In this new history of the New England Baptists, Jacob E. Hicks teases out the social and political contexts that transformed “rustic” young men like John Leland not only into volunteers for Christ—as wide-roving preachers in the mold of George Whitefield—but also into influential opinion leaders, media entrepreneurs, networkers, and lobbyists in the contentious First Party era of the Early Republic.

Baptist leaders like Isaac Backus, Noah Alden, Samuel Stillman, John Leland, Jonathan Going, and Luther Rice exploited their church-based ministerial training in public speaking, conflict resolution, and intra-denominational networking to become political organizers. With significant gains in the formation of the Warren Association (1767), the Backus-led Grievance Committee (1769), and Leland’s formative experience in the campaign to disestablish Virginia (1780s), the Baptists allied themselves with the rising Democratic-Republican Party, touching off a coalition of anti-Federalist politics and evangelical religion that, while not directly disestablishing Massachusetts, would bear significant fruit in the Religious Freedom Act of 1811.

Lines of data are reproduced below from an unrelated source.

A fitted model's guesses for possibly hypothetical materials (not calculations)

## Ca5P8 (space group C2/m, #12), C atom occupying a P lattice site (CP), at the allowed chemical potentials that minimize its formation energy
ML-r²SCAN with HSE06 band edges results
remark: further charges may be stable
energy of defect formation with the Fermi level at the gap centre: 2.73 eV

## BeZnTeS (space group P21/c, #14)
ML-r²SCAN+rVV10 results
average linear thermal expansion coefficient at 300 K: 8.3 ppm/°C

## Na2Ti2Sb2O (space group I4/mmm), (110) surface
ML-r²SCAN results
surface energy γ: 0.70 J/m^2

## SnSiS3 (space group P21/c)
ML-r²SCAN+rVV10 results
bulk modulus B: 22.0 GPa

## CsLaPdO3 (space group C2/m, #12)
ML-r²SCAN results
E_f: -2.14 eV atom⁻¹

## Er3OS2F3 (space group Cc, #9), neutral F vacancy (VF), under fluorine-rich conditions
ML-r²SCAN results
formation energy E_f: 6.74 eV

## BiCuO2 (space group P21/m, #11), Pb atom occupying a Bi lattice site (PbBi)
ML-r²SCAN+rVV10 with HSE06 band edges results
remark: further charges may be stable
transition level ε(0/−) measured from the VBM: 0.24 eV

## Mn3GeC (space group I4/mcm), Ge and Mn on each other's sites, charge: 0
ML-r²SCAN results
close anti-site pair energy: 3.29 eV

## Ag2RuF6 (space group P42/mnm, #136)
ML-r²SCAN0 results
remark: without LO-TO splitting
highest-frequency Γ mode without LO–TO splitting: 614 cm-1

## Sr2MgPN (space group P21/m, #11), calculated at 300 K
ML-r²SCAN results
isotopically pure lattice thermal conductivity: 4.1 W/(m·K)

## SrSc2S4 (space group Pnma)
ML-r²SCAN results
isotopically pure average lattice thermal conductivity at 300 K (r2SCAN, BTE): 3.7 W/(m·K)

## enstatite (magnesium metasilicate), B atom occupying a Si lattice site (BSi)
ML-r²SCAN with HSE06 band edges results
remark: further charges may be stable
transition level ε(+/0) measured from the VBM: 0.85 eV

## I41/amd Sn(101) on I-42m Ag2ZnSnS4(001)
ML-r²SCAN+rVV10 results
remark: this method failed a lab check
separation work: 0.68 J/m^2

## amorphous Ge30Te53Se17
ML-r²SCAN+rVV10 results
remark: a learned potential made the glass
formation energy: 0.00 eV atom⁻¹

## KClO3 (Berthollet's salt) (space group R3m, #160)
ML-r²SCAN results
static dielectric constant: 5.40

## Tl3Si on top of amorphous HfO2
ML-r²SCAN results
remark: a learned potential made the glass
unrelaxed work of separation: 0.47 J/m^2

compound, symmetry, case, functional, remark, result
Ti(Re) alloy at 600 K, -, -, ML-r2SCAN meta-GGA, -, grain boundary segregation free energy -0.44 eV
HfPtSn, "F-43m, No. 216", In_Sn center, ML-HSE06 hybrid DFT, further charges may be stable, (+1/0) thermodynamic transition level above the valence band edge 0.01 eV
C13H18BrClO3, P-1, -, ML-r2SCAN+rVV10, -, hole effective mass 11.8 m0
Ba6Y2Ga4Mo3O23, I41/a, -, ML-HSE06 hybrid DFT, -, estimated E_gap 1.70 eV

To Contest with All the Powers of Darkness brings a unique movement into focus that had at its inception the communal values and ministry preparation practices of a loose network of New England Baptist churches. This movement drove a significant first wedge in the church-state fusion of the Early Republic and, simultaneously, left memorable lessons in successful collective action for a New England Baptist community on the verge of an institutional explosion on the western frontier.


JACOB E. HICKS is assistant professor of religion at Grand Canyon University. He has written book reviews for a variety of publications, including Church History, Nova Religion, and Religious Studies Review.